The Sisters have been publicly noticeable for their mostly blue, full habits worn as members at the Mount. They are now considering designs for a new habit of their own, and will return the present habits to the community at the Mount.
The new design will reflect “our Marian spirit,” said Sister Francis. A rosary will remain as a prominent part of the design. The new habits will be sewn by the Sisters themselves, although a seamstress has offered her assistance with the project.
The Association’s name, “Sisters of Mary, Mother of the Church,” includes their devotion to the Blessed Mother, but also their desire to be in communion with the Catholic Church.
“I feel great joy in knowing I’m a part of the Church,” said Mother de Lourdes. “I was not willfully outside.” But there is joy, too, in knowing that she is “part of the universal, Catholic Church – this worldwide unity of my spiritual brothers and sisters, the Mystical Body.”
On June 23, the Sisters made their Profession of Faith: the Nicene Creed, with the addition of a sentence from the Rite of Christian Initiation of Adults:
“I believe and profess all that the Holy Catholic Church believes, teaches, and proclaims to be revealed by God.”
Father Connall and other priests of the diocese concele-brated Mass for them June 24.
“I am convinced that God has been behind all of this,” said Father Connall. “When there are problems in the Church, do we reform from within or from without? We reform from within.”
The Sisters’ return to the Catholic Church is “historic,” he said.
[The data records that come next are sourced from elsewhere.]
HfC3Al2 (P4/mmm) was studied in ML-r²SCAN, where its figure of merit ρλ along the optimal transport axis equals 11.5 ×10⁻¹⁶ Ω m². Al$_6$In (Cmcm) was studied in ML-r²SCAN, where its figure of merit ρλ along the optimal transport axis equals 7.9 ×10⁻¹⁶ Ω m². Within ML-r²SCAN, Ni$_3$Rh$_3$Fe$_2$ (Pmmm) is found to have a figure of merit ρλ along the optimal transport axis of 8.5 ×10⁻¹⁶ Ω m². Y$_8$PtRu$_2$ (C2/m) was studied in ML-r²SCAN, where its figure of merit ρλ along the optimal transport axis equals 21.8 ×10⁻¹⁶ Ω m². Nb$_6$Sn$_5$ (Immm) was studied in ML-r²SCAN, where its figure of merit ρλ along the optimal transport axis equals 20.7 ×10⁻¹⁶ Ω m². Ag$_3$TeF$_2$ (Immm) was studied in ML-r²SCAN, where its figure of merit ρλ along the optimal transport axis equals 13.0 ×10⁻¹⁶ Ω m². GdLuO2 (R-3m) was studied in ML-r²SCAN, where its figure of merit ρλ along the optimal transport axis equals 37.6 ×10⁻¹⁶ Ω m². Within ML-r²SCAN, NbCu2Zn (P4/mmm) is found to have a figure of merit ρλ along the optimal transport axis of 6.37 ×10⁻¹⁶ Ω m². ScNiAg$_3$Bi$_3$ (P3m1) was studied in ML-r2SCAN+rVV10, where its figure of merit ρλ along the optimal transport axis equals 19.3 ×10⁻¹⁶ Ω m². Within ML-r²SCAN, NbMnB2 (Pnma) is found to have a figure of merit ρλ along the optimal transport axis of 19.4 ×10⁻¹⁶ Ω m². Ba$_3$Zn$_6$Co$_2$Ni$_3$Ru (I$\bar{4}$m2) was studied in ML-r²SCAN, where its figure of merit ρλ along the optimal transport axis equals 25.8 ×10⁻¹⁶ Ω m². Zr$_4$PdP (I422) was studied in ML-r²SCAN, where its figure of merit ρλ along the optimal transport axis equals 13.4 ×10⁻¹⁶ Ω m². Hf2ZnAs4PPd2 (P4mm) was studied in ML-r²SCAN, where its figure of merit ρλ along the optimal transport axis equals 16.4 ×10⁻¹⁶ Ω m². Within ML-r²SCAN, Fe$_3$Rh$_2$In (P4/mmm) is found to have a figure of merit ρλ along the optimal transport axis of 11.5 ×10⁻¹⁶ Ω m². Within ML-r²SCAN, La$_5$Sn$_4$ (P6$_3$/mcm) is found to have a figure of merit ρλ along the optimal transport axis of 41.7 ×10⁻¹⁶ Ω m². Within ML-r²SCAN, Au$_8$In$_2$Sn (P$\bar{1}$) is found to have a figure of merit ρλ along the optimal transport axis of 13.0 ×10⁻¹⁶ Ω m². Within ML-r²SCAN, Y4Pt2Cu3 (C2/m) is found to have a figure of merit ρλ along the optimal transport axis of 14.4 ×10⁻¹⁶ Ω m². Ru$_2$VMo$_3$ (Cmmm) was studied in ML-r²SCAN, where its figure of merit ρλ along the optimal transport axis equals 7.0 ×10⁻¹⁶ Ω m². Mg$_3$Sn$_2$Sb$_2$Pd$_5$ (I4mm) was studied in ML-r²SCAN, where its figure of merit ρλ along the optimal transport axis equals 13.2 ×10⁻¹⁶ Ω m². Pd2Ir2Al (Immm) was studied in ML-r²SCAN, where its figure of merit ρλ along the optimal transport axis equals 6.78 ×10⁻¹⁶ Ω m². Within ML-r²SCAN, La6Y4Zn3Rh9 (P-3m1) is found to have a figure of merit ρλ along the optimal transport axis of 24.1 ×10⁻¹⁶ Ω m². U$_3$Ti$_4$Tl$_9$Cr$_2$S$_{18}$ (R$\bar{3}$m) was studied in ML-r²SCAN, where its figure of merit ρλ along the optimal transport axis equals 58.1 ×10⁻¹⁶ Ω m². ZrIrGa (P-62m) was studied in ML-r²SCAN, where its figure of merit ρλ along the optimal transport axis equals 13.5 ×10⁻¹⁶ Ω m². GaSbSe$_4$ (C2/m) was studied in ML-r2SCAN+rVV10, where its figure of merit ρλ along the optimal transport axis equals 37.8 ×10⁻¹⁶ Ω m².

PbSnO₃/SrTiO₃ heterojunction, strained to SrTiO₃ (001) by an ML model of a dielectric-dependent hybrid with spin–orbit coupling (remark: this method failed a lab check) -> hole barrier from the first layer into the second 0.3 eV
ordered Cs₀.₅K₀.₅F (R-3m, no. 166) by ML-r²SCAN+rVV10 -> hole mass 4 m_e
S₁₄Sn₂Y₆Zn (P3, no. 143) by ML-HSE06 hybrid DFT -> electronic permittivity 6.5
Br₂H₂Mn (C2/c, no. 15) by ML-r²SCAN+U+rVV10 -> electron effective mass 1.4 electron masses
Ag₄O₅P₂ (101) (Pnna, no. 52) by ML-r2SCAN meta-GGA -> ionization energy 5.6 eV
amorphous Ge27Ga5S44Te24 by ML-r²SCAN with HSE06's shift (remark: a learned potential made the glass; this method failed a lab check) -> predicted Tauc gap 1.1 eV
In0.5Ga0.5P/Al0.25Ga0.75As0.9375P0.0625 on GaAs(001) by ML-HSE06 with spin–orbit coupling (remark: this method failed a lab check) -> hole barrier from the first layer into the second -0.3 eV
Al0.625Ga0.375As0.375P0.625/Ge on GaP(110) by ML-HSE06 with spin–orbit coupling (remark: this method failed a lab check) -> hole barrier from the first layer into the second -1.4 eV
Mg₆MnO₈ (P2₁/m, no. 11) by ML-r²SCAN+U -> hole mass 5 m_e
Ni₂Pt₈Ta (C2/m, no. 12) by ML-r2SCAN meta-GGA -> formation energy -0.3 eV per atom
NiVO3F (P-1), (111) surface, from the bulk band edges by ML-r2SCAN meta-GGA -> ionization energy 7.8 eV
cobalt metal (P6₃/mmc, no. 194), Ga at infinite dilution by ML-r2SCAN meta-GGA -> heat of solution from its element -0.4 eV
Cl₃HgPb₃Se₄Si (0001) (P3m1, no. 156) by ML-r2SCAN meta-GGA -> surface energy 0.1 J/m²
sodium aluminum double tungstate (C2/c, no. 15) by ML-r2SCAN meta-GGA -> hole mass 6 m_e
Ba3Zr2O7 (I4/mmm), Mo on Zr's site by ML-HSE06 hybrid DFT (remark: further charges may be stable) -> transition level above valence band (+1/0) 3.0 eV
rhombohedral Ti₅Al₂C₃(0001)/monoclinic Sc₂Si₂O₇(110) contact by ML-r²SCAN+rVV10 with HSE06 band edges (remark: this method failed a lab check) -> electron barrier 1.0 eV
CrNb₃O₈ (P2₁/c, no. 14), native niobium interstitial (Nbᵢ) by ML-HSE06 hybrid DFT (remark: further charges may be stable) -> transition level above valence band (+1/0) 0.9 eV
Hf₃ScZr₂ (10-13) (P-62m, no. 189) by ML-r2SCAN meta-GGA -> work function 3.5 eV
tetragonal WB(001)/rhombohedral KYS₂(10-14) contact by ML-r²SCAN+rVV10 with HSE06 band edges (remark: this method failed a lab check) -> electron barrier 1.0 eV
Ba3Sc3Ti4NbO18 (R3m) by ML-r2SCAN meta-GGA -> electron effective mass 2.6 electron masses
CdSe₃Zn₂ (Cc, no. 9), nitrogen atom occupying a selenium lattice site (NSe) by ML-HSE06 hybrid DFT (remark: further charges may be stable) -> transition level above valence band (0/-1) 0.1 eV
orthorhombic Bi₂S₃(100) with a β-BaO₂H₂(001) overlayer, coincidence cell 2 by ML-r²SCAN+rVV10 with HSE06 band edges -> valence offset (film less substrate) -0.9 eV
AlAuP₂Se₆ (C2, no. 5) by ML-r²SCAN and r²SCAN+rVV10 -> static dielectric constant 12
O₈Se₂VY (P2₁/c, no. 14), native yttrium interstitial (Yᵢ) by ML-HSE06 hybrid DFT (remark: further charges may be stable) -> transition level above valence band (+1/0) 2.3 eV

{"compound": "Tl₂N₂O₆", "space_group": "Immm, no. 71", "method": "ML-r2SCAN meta-GGA", "shear modulus [GPa]": 8.3}
{"compound": "RbGd₂AsPbO₇", "space_group": "C2/m, no. 12", "method": "ML-r2SCAN meta-GGA", "shear modulus [GPa]": 37.2}
{"compound": "Sc3Ir4Ga", "space_group": "Pmmm", "method": "ML-r2SCAN meta-GGA", "shear modulus [GPa]": 88}
{"compound": "Cs₄K₆Pd₅O₁₀", "space_group": "P3m1, no. 156", "method": "ML-r2SCAN meta-GGA", "shear modulus [GPa]": 15.1}
{"compound": "Ca₆Fe₅O₁₅", "space_group": "P1, no. 1", "method": "ML-r2SCAN+U", "shear modulus [GPa]": 67}
{"compound": "Sc2Pt3AuLi4", "space_group": "P-6", "method": "ML-r2SCAN meta-GGA", "shear modulus [GPa]": 28.5}
{"compound": "Cs₃HgAt₄", "space_group": "R3̄m, no. 166", "method": "ML-r2SCAN+rVV10", "shear modulus [GPa]": 4.54}
{"compound": "VRhSi4", "space_group": "C2/m", "method": "ML-r2SCAN meta-GGA", "shear modulus [GPa]": 121}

Crystal & Space group & Method & Absorption cross section per particle volume (C$_{abs}$/V) for a small sphere immersed in water, 400 to 700 nm [μm²/μm³] \\
\hline
Sc$_{2}$Pd$_{5}$GeB$_{2}$ & P4/mbm, tetragonal & ML-r²SCAN & 18.6 \\
La6Ru2Ga & C2/m & ML-r²SCAN & 13.6 \\
Lu$_{2}$Ga$_{9}$Fe$_{9}$Cu$_{3}$Pt$_{3}$ & Immm, orthorhombic & ML-r²SCAN & 16.2 \\
magnesium tungsten silicide (Mg$_{2}$WSi$_{9}$) & P4/mmm, tetragonal & ML-r²SCAN & 7.93 \\
Hf$_{6}$Mn$_{4}$Ga$_{6}$IrRu & P$\bar{6}$2m, hexagonal & ML-r²SCAN & 11.8 \\
Y-Co-In compound YCo$_{3}$In$_{3}$ & P2$_{1}$/m, monoclinic & ML-r²SCAN & 15.2 \\
V-Pd-Zn compound V$_{2}$Pd$_{9}$Zn & P4/mmm, tetragonal & ML-r²SCAN & 11.2 \\
barium scandium gold antimonide (BaScAu$_{2}$Sb$_{2}$) & P$\bar{3}$m1, trigonal & ML-r2SCAN+rVV10 & 14.1 \\
Y4NiPd2B & R-3m & ML-r²SCAN & 25.2 \\
Ba-Ga-Sn compound Ba$_{2}$Ga$_{3}$Sn$_{6}$ & P$\bar{6}$2m, hexagonal & ML-r²SCAN & 10.1 \\
cubic LuRuCu3 & Pm-3m & ML-r²SCAN & 14.2 \\
TiGeZn & P$\bar{3}$m1, trigonal & ML-r²SCAN & 12.5 \\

Learned estimates of DFT results for real and hypothetical materials (not simulated directly).

ML-r2SCAN gives trigonal Ti2MgCAs2 (#164) a B0 of 123 GPa.

ML-r2SCAN predicts that rhombohedral Cr3TiB8 (#160) has a predicted energy band gap of 0.00 eV.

Compound & Symmetry & System & Theory & Remark & Result \\
\hline
FePd9Ag2 & P4/mmm & (101) surface & ML-r²SCAN & - & work function 4.72 eV \\
PtSn$_4$ in contact with AlN (10$\bar{1}$0) & - & - & ML-r²SCAN with HSE06 band edges & this method failed a lab check & electron barrier 2.69 eV \\
Fe6Si2B & P-62m & (10-10) surface & ML-RPBE & - & adsorption energy of H by RPBE -0.50 eV \\
(IO)$_2$SO$_4$ in bilayer form & - & - & ML-r²SCAN+rVV10 & this method failed a lab check & work of separation 0.266 J/m² \\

# Machine-learning estimates for known or invented materials (not simulated directly)

Crystal & Symmetry & Case & Functional & Remark & Result \\
\hline
K2Mo3S4 & R-3 & - & ML-r2SCAN+rVV10 & - & bulk modulus B0 42.0 GPa \\
F-43m GaN(110)/Fm-3m BaTe(100) interface & - & - & ML-r2SCAN+rVV10 & this method failed a lab check & W_sep 0.74 J m⁻² \\
Hf8NiTe6 & Pmmn & one nickel and one tellurium atom with their lattice sites swapped, charge: 0 & ML-r2SCAN+rVV10 & - & swap energy ΔE_swap for two nearby atoms 2.62 eV \\
C16H16N2 & Cc & - & ML-r2SCAN+rVV10 & - & formation energy per atom 0.00 eV per atom \\
VAl4As3 & P4/mmm & - & ML-r2SCAN meta-GGA & - & formation energy per atom -0.27 eV per atom \\
CuInSe4Sn & I-4 & H in an interstitial position & an ML model of the study of a defect (r2SCAN, against HSE06's band edges) & further charges may be stable & defect formation energy (DFE) with EF at the center of the band gap, under defect-favoring growth conditions 1.22 eV \\
Au5Ni2 & P6_3/mmc & - & ML-r2SCAN meta-GGA & - & ħω_p 4.77 eV \\
AlGe3N5 & Cm & - & ML-r2SCAN meta-GGA & - & CBM effective mass 0.29 m_0 \\
DySbTe3 & R-3m & (0001) facet & ML-r2SCAN+rVV10 & 4f levels left out & VBM depth below vacuum 5.54 eV \\
CaBAsO5 & P21/c & Ca vacancy, in the growth that favours it most & ML-r2SCAN with HSE06 band edges & further charges may be stable & formation energy (EF = Eg/2) 2.08 eV \\
N2Ti & P6_3/mmc & - & ML-r2SCAN meta-GGA & - & predicted band gap Eg 0.00 eV \\
ErBi on top of Si(110) & - & - & ML-r2SCAN with HSE06 band edges & this method failed a lab check; 4f levels left out & ΦBn 0.54 eV \\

Ca3MnSb2S9 (C2/m) was studied in ML-r2SCAN+U, where its K equals 49 GPa. Within ML-r2SCAN+rVV10, Ge2H7BaO8P (P21/c) is found to have a K of 41 GPa.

Estimates, from a fitted model

# ML-estimated photoelectric work function [eV]; ML-estimated volume per atom [Å³]; ML-estimated melting point T_m [kelvins]
Se0.08W0.92 4.53 16.0 2900
Mn₀.₆Cr₀.₄ 4.15 12.4 1500
SrMgRhF 2.83 19.7 1200
LiAu13 (Fm-3c) 5.00 16.8 1300
ZrS₁.₄Se₀.₆ 5.30 23 1600
P₀.₉₉Te₀.₀₁ 4.44 21 880
K5Si3 2.14 34 910
Y₀.₂₅Er₀.₇₅ 3.18 31 1600
CH₆NSiI₃ 4.74 19.1 480
Sc₃O₄ 3.44 11.5 2700
Bi0.76Sb0.24 4.34 34 600
Ba₀.₁Sn₀.₉Sb₂Te₄ 5.00 32 850
Cd₀.₄V₀.₆Se₂ 5.09 22 1100
monoclinic FePS₄ (C2/m, No. 12) 4.96 21 1000
YGe2 4.14 21 1400
ZnBr₂O₄ 5.61 15.7 590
Estimates, from a fitted model

Columns: ML-estimated Debye temperature [kelvin]; ML-estimated volume per atom [Å³ per atom]; ML-estimated melting point T_m [K]; ML-estimated highest phonon frequency [wavenumbers]
Ti3As (titanium arsenide) | 330 16.06 1900 350
La2.95Ce0.05Ni1.89Sn7 intermetallic | 248 24.7 1400 210
Ti5P2Ir | 427 14.92 2200 440
PrHfCl7 (praseodymium hafnium chloride) | 189 27.7 940 330
BaCu3Ir4O12 | 374 11.07 1500 670
CaCr1.86As1.84P0.16 | 281 18.60 1500 310
Ho3Bi4Pd3 intermetallic | 183 23.7 1500 170
ErCoBi2 | 183 23.3 1300 190
La0.94Ce0.06 intermetallic | 139 37.5 1100 130
CePGa | 296 22.4 1600 320
PrAg2.4Au0.6Sn7 intermetallic | 195 24.4 840 170
TiNi2Zn | 355 12.65 1500 260
CrH5Si6ClN2O4 (P21/c, No. 14) | 386 14.35 860 2200
EuAg13 intermetallic | 201 18.63 1100 180
RbPt2Sb2 (rubidium platinum antimonide) | 146 25.8 1200 200
Mo5P0.7B2.3 | 499 12.07 2400 620
Ba0.3K0.7SbO3 | 481 14.35 1600 770
Ce0.31Ho0.69 intermetallic | 153 32.5 1300 150
Y3In2 intermetallic (P42/mnm, No. 136) | 221 28.5 1600 180
CaPtP3 (I4mm) | 341 18.44 1400 450
ZrS0.3Se1.7 | 225 24.7 1500 300
PrOs2.58Si0.42C | 299 15.32 2300 670
Cu5Rh | 333 12.16 1200 260
ErFe4Mg3I11.95Cl0.05 | 146 32.3 850 290
H2Pt | 277 7.98 780 1300
Mo5P0.83B2.17 | 496 12.14 2400 610
TiGePd2 | 232 14.91 1600 220
Ba2FeOsO6 | 391 13.22 1800 720
Al2InMo3 intermetallic | 406 16.14 1700 400
BaEu intermetallic (P63/mmc, No. 194) | 113 54.3 1100 83
NiSnPd intermetallic | 272 15.20 1300 230
SrCu2As1.7Sb0.3 (I4/mmm, No. 139) | 229 19.50 1300 200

Approximate values from a learned model for possibly hypothetical materials.

1. RhNd₂Ge₃ (No. 25): ML-r2SCAN shear modulus 44.7 GPa
2. ZrS$_{3}$(001) (P2$_{1}$/m)/Al$_{2}$O$_{3}$(0001) (R$\bar{3}$c) interface: ML-r2SCAN+rVV10 with HSE06 band edges valence offset (film less substrate) 0.18 eV
3. a-Ta$_{0.65}$Ba$_{0.27}$Pb$_{0.08}$O$_{x}$: ML-r2SCAN+rVV10 (remark: a learned potential made the glass) formation energy -3.08 eV/atom
4. MoSc$_{2}$O$_{6}$ (C222, No. 21): ML-r2SCAN+rVV10 energy of formation -3.10 eV/atom
5. a-Sb–Te–Se–S (23 at.% Sb, 20 at.% Te, 32 at.% Se and 25 at.% S): ML-r2SCAN (remark: a learned potential made the glass) static dielectric constant 23.7
6. Ba$_{5}$Se$_{4}$S (Immm, No. 71), iron-on-barium substitution (Fe$_\text{Ba}$): ML-r2SCAN+rVV10 with HSE06 band edges (remark: further charges may be stable) transition level above valence band (0/-1) 2.58 eV
7. a-La$_{0.41}$Te$_{0.36}$W$_{0.23}$O$_{x}$: ML-r2SCAN+rVV10 (remark: a learned potential made the glass) Young's modulus 48.3 GPa
8. In$_{2}$Te$_{5}$ (Cc, No. 9), at T = 300 K: ML-r2SCAN+rVV10 isotopically pure lattice thermal conductivity 1.27 W/(m K)
9. KRbBi4Te4As2 (I-4m2): ML-r2SCAN+rVV10 bulk modulus 31.8 GPa
10. Zn7Ni8TiO16 (R-3m), (0001) surface: ML-r2SCAN+U surface energy 1.33 J/m2
11. H$_{23}$C$_{28}$NCl$_{2}$O$_{3}$ (Cc, No. 9): ML-r2SCAN+rVV10 bulk modulus 11.9 GPa
12. W$_{2}$Fr$_{4}$I$_{3}$Br$_{9}$ (P6$_{3}$mc, No. 186): ML-r2SCAN energy of formation -1.22 eV/atom
13. MgBaI$_{4}$ (C2/m, No. 12): ML-r2SCAN and r2SCAN+rVV10 static permittivity 8.1
14. I-42m Ag2BaGeS4(100) on P6/mmm YB2(10-11): ML-r2SCAN+rVV10 (remark: this method failed a lab check) work of separation 1.58 J/m²
15. Ni(001)/AlF$_{3}$(11$\bar{2}$0) interface: ML-r2SCAN+rVV10 with HSE06 band edges electron barrier 2.18 eV
16. Rb$_{3}$O$_{3}$Cl(11$\bar{2}$2) (P6/mmm, No. 191), from the bulk band edges: ML-r2SCAN ionization energy 2.67 eV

Just as the diocese emerges from bankruptcy, the Sisters’ return is “a springtime, a time of life and growth.”
“I think the Church needs a variety of witnesses to Religious life – ways to live Religious life,” he said. “I’ve been edified by the support of other orders” of women Religious.
With their dedication and their witness, “These women, and women Religious in general, other Sisters, too, make me want to be a better person,” said Father Connall.
“As a diocese, we welcome the Sisters of Mary, Mother of the Church to our Catholic family here in Eastern Washington,” said Bishop Skylstad. “Their discernment, which has led them back to the Church, their courage, and their deep faith have truly been inspiring to me personally. I ask all of us in the diocese to pray for them as they pray for us. Most of all, we can thank God for the gift of faith which constantly calls us to conversion and a deeper sense of unity and community with one another. We have truly been blessed!”
Cardinal Dario Castrillón Hoyos of Colombia is the president of the Pontifical Commission Ecclesia Dei which, according to Catholic News Service, was established by Pope John Paul II to ensure pastoral care to former followers of the late traditionalist Archbishop Marcel Lefebvre. Archbishop Lefebvre was excommunicated in 1988 after ordaining bishops without papal approval. He had rejected the liturgical reforms and concepts of religious freedom and ecumenism as formulated by the council.
Although the Sisters from the Mount had not been part of Archbishop Lefebvre’s movement, Cardinal Castrillón wrote them a letter of welcome.
“I am delighted to learn ... you have had the grace to return to full communion with the Catholic Church,” he wrote.
He called their return to the Church a “courageous step.”
“I will be happy to receive news of your growth and development,” wrote the cardinal.
The coming year will be a time of preparation for the next segment of their pilgrimage. It will be a continuation of what has not been an easy journey, said Mother de Lourdes.
“We want the truth of Christ,” she said, “not just what I think the truth is. It was definitely a journey, and it is still a journey.”
Any change can be difficult. Radical change can be frightening.
Said Mother de Lourdes, “After having thought one way, for so long – to step outside that, to feel, ‘I can do this’” – she paused, and then said, “but if you’re seeking the truth, there’s nothing to be afraid of.”